My current opinion is that there’s nothing wrong with having a good annual review. There’s obviously lots wrong with badly-formatted annual reviews. The trick to getting them right is to think about your approach to the reviews and how you treat them and the “secret sauce” is to frame them properly. Given that most people reading this blog are likely techies, let me rephrase it to say that the fundamental problem I’ve seen in annual reviews comes down to something akin to a “proper scoping” problem.

In IT, and more precisely in software development, scoping is a process whereby a “universe of discourse” is sized appropriately to the context. What is relevant to a small block of computer code, like a method on a class, is often not relevant to a larger scope, like the whole application. Not only is it not relevant, it should be hidden so as to not confound the whole system. But, sometimes, other pieces of information gets shared or pushed upwards from a small scope into a larger context and there are often guarded ways of doing this so as to keep things running smoothly.
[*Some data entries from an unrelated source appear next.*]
- La2PdAu3Ga4 (P-4m2): r²SCAN CIE 1976 lightness 81, a* value -3, color parameter b* 11, CIELAB chroma C* 12
- LaZn2In2 (I4/mmm, #139): r²SCAN CIE 1976 lightness 80, a* value 1, color parameter b* -1, CIELAB chroma C* 2
- YRh2B (P6222, #180): r²SCAN CIE 1976 lightness 77, a* value 3, color parameter b* 5, CIELAB chroma C* 5
- IrTe2S6 (C2/m, #12): r²SCAN+rVV10 CIE 1976 lightness 66, a* value -1, color parameter b* -3, CIELAB chroma C* 4
- RuRhCuSi (F-43m): r²SCAN CIE 1976 lightness 76, a* value -2, color parameter b* 4, CIELAB chroma C* 4
- RhCuZn3 (Cmcm): r²SCAN CIE 1976 lightness 78, a* value 3, color parameter b* 9, CIELAB chroma C* 9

The same concepts, I think, apply to performance reviews.

If you have a yearly review, hopefully not your only review process, your proper scope is the summary and trending from the year backwards through the year (or 1-3 years) forward. I treat it not like a micromanaged review of every day of the last year, whereby one nitpicks on the instances of failure.

career growth over time

Visualizing career-related growth

Instead, I imagine it like a projection of the data we (the reviewee and reviewer) have from the last year or so forward. Most managers fall into the trap of rehashing the one costly thing you did 11 months ago. That’s wrong, awful, and should have been taken care of on the spot, or at least through smaller-scoped meetings like daily huddles or weekly one-on-ones. By analogy, if you plot a line graph in your mind where the x-axis is time, and the y-axis is the effect on your career, and where each decision you made in the workplace either moved you up or down the y-axis by some subjective amount, I don’t want to talk about each stepwise movement one-by-one. What I want to cover, in a servant-leader-ish way, is the fact that it’s heading generally up, flat or down. Furthermore, what I really want to cover what we can do to affect that rate so that it is the most upward-looking rate the reviewee can achieve.
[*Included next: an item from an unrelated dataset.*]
With r²SCAN, we obtain for HfZr₃V₄N₄ in I4mm a density of states within about 0.4 eV of the Fermi energy of 0.423 states/eV per atom.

The annual review should be like a form of one-on-one strategic planning: strengths, weaknesses and long-term action plans that help the individual align themselves with the company and their team, and reach their goals. Done properly, they can be highly motivational. I use them, in a sense, to review each of my teammates’ BHAG, not the minutiae of individual actions I may or may not remember.
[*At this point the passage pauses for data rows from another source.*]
* monoclinic ordered PtNiGe$_{0.5}$Si$_{1.5}$ (space group Pm, No. 6): DFT (PBEsol) formation energy -0.60 eV per atom
* trigonal Al-Ta-Co compound AlTa$_3$Co$_8$ (space group P3m1, No. 156): DFT (PBE) (remark: doubtful: it includes the strain energy of another functional's geometry) formation energy -0.19 eV per atom
* YScGa6N8 (space group C2/m): DFT (PBEsol) formation energy -0.52 eV per atom
* trigonal BiGa$_4$AlN$_6$ (bismuth gallium aluminum nitride) (space group P3m1, No. 156): PET-MAD-S 1.6 (machine-learned potential) formation energy -0.49 eV per atom
* triclinic silicon dioxide (space group P1, No. 1): SevenNet-0+D3(BJ) (machine-learned potential) formation energy -2.80 eV per atom [measured: SiO2 (alpha, P3121): formation enthalpy -910.94 kJ/mol (298 K)]
* cuprous chloride, sheet: DFT (PBE) formation energy -0.39 eV per atom
* trigonal ordered Hg$_{0.5}$Zn$_{0.5}$S$_{0.5}$Se$_{0.5}$ (space group P3m1, No. 156): AM05 (remark: doubtful: it includes the strain energy of another functional's geometry) formation energy -0.40 eV per atom
* cubic LiHgCl$_3$ (lithium mercury chloride) (space group Pm$\bar{3}$m, No. 221): TPSS (remark: doubtful: it includes the strain energy of another functional's geometry) formation energy -0.77 eV per atom
* orthorhombic ordered In$_{0.5}$Al$_{0.5}$P$_{0.5}$Sb$_{0.5}$ (space group Pmm2, No. 25): DFT (PBE) formation energy -0.23 eV per atom
* cubic Pd$_6$MnO$_8$ (palladium manganese oxide) (space group Fm$\bar{3}$m, No. 225): DFT-LDA (remark: doubtful: it includes the strain energy of another functional's geometry) formation energy -0.52 eV per atom
* trigonal InGaAlSb$_3$ (indium gallium aluminum antimonide) (space group P3m1, No. 156): AM05 formation energy -0.09 eV per atom
* monoclinic Ge2 Mo1 Si4 W2 (space group Cm, No. 8): rev-vdW-DF2 (remark: doubtful: it includes the strain energy of another functional's geometry) formation energy -0.15 eV per atom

The annual review does not replace the smaller-scoped meetings, just like the daily huddle cannot serve the need for larger-scoped guidance (esp. in juniors). You have a collection of tools available to you as a manager. Why not use them?

Now, the common criticisms of annual reviews are:

  • Managers playing favorites: One common complaint is that pet employees never get dinged as badly as the less favored one. And, what’s worse, it’s not an extremely rare occurrence. However, I’d argue that this is not a reason to avoid annual reviews. Any such favoritism is/would be an issue in an annual, a quarterly, a weekly or any daily reviews. If the manager lacks the ability to bring as much objectivity as possible into this process and to work for the team and the company, then the fault lies with the manager, not the review.
  • One-Sidedness: Another common complaint is the one-sidedness of the review. The reviewee sits down and is forced to listen to how he or she fared, with limited viewpoints. Again, this is a problem if one approached the yearly as an “itemized recap”, or ” event-based debriefing”. Taking more of a trend-like, aggregated approach, mixed in with more forward-looking goal-seeking would negate this problem.
  • Compensation Tie-In: Simple. Don’t tie compensation (or termination of compensation) to these types of reviews that are more akin to brainstorming on 10K-foot career growth plans. Personally, I prefer to look at a) growth in responsibility and skills in operation in the team, and b) trends infrequently evaluated perfomance metrics.

It should not be “banished”. It should be done… right.